#### PASSAGE FOR REVIEW ####

By Alexandra Shaw, Michelle Winowatan, Andrew Young, and Stefaan Verhulst

The Living Library Index – inspired by the Harper’s Index – provides important statistics and highlights global trends in governance innovation. This installment focuses on open data and was originally published in 2018.

Value and Impact

  • The projected year at which all 28+ EU member countries will have a fully operating open data portal: 2020

  • Between 2016 and 2020, the market size of open data in Europe is expected to increase by 36.9%, and reach this value by 2020: EUR 75.7 billion

Public Views on and Use of Open Government Data

  • Number of Americans who do not trust the federal government or social media sites to protect their data: Approximately 50%

  • Key findings from The Economist Intelligence Unit report on Open Government Data Demand:

    • Percentage of respondents who say the key reason why governments open up their data is to create greater trust between the government and citizens: 70%

    • Percentage of respondents who say OGD plays an important role in improving lives of citizens: 78%

    • Percentage of respondents who say OGD helps with daily decision making especially for transportation, education, environment: 53%

    • Percentage of respondents who cite lack of awareness about OGD and its potential use and benefits as the greatest barrier to usage: 50%

    • Percentage of respondents who say they lack access to usable and relevant data: 31%

    • Percentage of respondents who think they don’t have sufficient technical skills to use open government data: 25%

    • Percentage of respondents who feel the number of OGD apps available is insufficient, indicating an opportunity for app developers: 20%

    • Percentage of respondents who say OGD has the potential to generate economic value and new business opportunity: 61%

    • Percentage of respondents who say they don’t trust governments to keep data safe, protected, and anonymized: 19%

Efforts and Involvement

  • Time that’s passed since open government advocates convened to create a set of principles for open government data – the instance that started the open data government movement: 10 years

  • Countries participating in the Open Government Partnership today: 79 OGP participating countries and 20 subnational governments

  • Percentage of “open data readiness” in Europe according to European Data Portal: 72%

    • Open data readiness consists of four indicators which are presence of policy, national coordination, licensing norms, and use of data.

####

◆ WHAT YOU SHOULD DO ◆
Using the Living Library Index installment on open data, reply briefly to each item.
(a) What value is the market size of open data in Europe expected to reach by 2020?
(b) What percentage of respondents say they lack access to usable and relevant data?
(c) Which four indicators make up open data readiness?

#### LISTED ENTRIES ####

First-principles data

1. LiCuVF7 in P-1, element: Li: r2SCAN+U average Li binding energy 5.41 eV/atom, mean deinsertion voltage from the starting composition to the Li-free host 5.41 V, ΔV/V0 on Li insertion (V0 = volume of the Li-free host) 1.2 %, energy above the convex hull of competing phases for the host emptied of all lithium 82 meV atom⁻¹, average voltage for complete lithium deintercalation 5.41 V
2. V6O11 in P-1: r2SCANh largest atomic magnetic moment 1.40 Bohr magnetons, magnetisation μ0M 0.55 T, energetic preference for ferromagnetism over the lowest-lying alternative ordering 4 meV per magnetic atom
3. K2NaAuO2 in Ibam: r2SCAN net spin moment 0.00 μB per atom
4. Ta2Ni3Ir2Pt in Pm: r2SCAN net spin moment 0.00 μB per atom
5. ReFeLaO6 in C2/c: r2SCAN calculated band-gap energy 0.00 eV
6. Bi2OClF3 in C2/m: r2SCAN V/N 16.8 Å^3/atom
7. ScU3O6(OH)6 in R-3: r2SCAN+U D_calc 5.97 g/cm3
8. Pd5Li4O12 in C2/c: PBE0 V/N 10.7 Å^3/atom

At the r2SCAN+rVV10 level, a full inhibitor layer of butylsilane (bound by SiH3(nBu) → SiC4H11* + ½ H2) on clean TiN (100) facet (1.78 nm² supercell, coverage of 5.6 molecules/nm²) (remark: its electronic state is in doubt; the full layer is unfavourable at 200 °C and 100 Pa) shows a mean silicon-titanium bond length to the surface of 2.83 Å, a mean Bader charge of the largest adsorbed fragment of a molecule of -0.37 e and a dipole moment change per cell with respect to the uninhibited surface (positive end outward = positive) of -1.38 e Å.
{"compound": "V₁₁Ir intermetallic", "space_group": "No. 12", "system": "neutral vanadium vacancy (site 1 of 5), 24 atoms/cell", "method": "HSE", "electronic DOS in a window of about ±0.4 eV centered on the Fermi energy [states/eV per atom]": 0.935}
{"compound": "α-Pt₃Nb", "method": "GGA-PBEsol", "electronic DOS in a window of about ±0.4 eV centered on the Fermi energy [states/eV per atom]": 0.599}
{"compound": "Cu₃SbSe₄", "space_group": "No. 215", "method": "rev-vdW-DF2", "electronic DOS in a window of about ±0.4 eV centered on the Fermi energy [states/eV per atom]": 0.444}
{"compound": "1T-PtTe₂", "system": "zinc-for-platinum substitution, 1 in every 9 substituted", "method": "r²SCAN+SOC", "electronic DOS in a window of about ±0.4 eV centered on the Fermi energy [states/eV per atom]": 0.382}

####
#### LISTED ENTRIES ####

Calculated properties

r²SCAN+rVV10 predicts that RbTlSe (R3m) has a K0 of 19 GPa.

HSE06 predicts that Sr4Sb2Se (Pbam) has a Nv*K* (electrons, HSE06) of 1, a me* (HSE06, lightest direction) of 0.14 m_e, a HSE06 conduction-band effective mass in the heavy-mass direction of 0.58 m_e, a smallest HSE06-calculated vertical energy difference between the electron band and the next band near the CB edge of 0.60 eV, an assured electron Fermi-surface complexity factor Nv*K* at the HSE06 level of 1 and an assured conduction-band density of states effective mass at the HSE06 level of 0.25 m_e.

####

◆ RESULT FOR THIS EXERCISE ◆
(a) EUR 75.7 billion
(b) 31%
(c) Presence of policy, national coordination, licensing norms, and use of data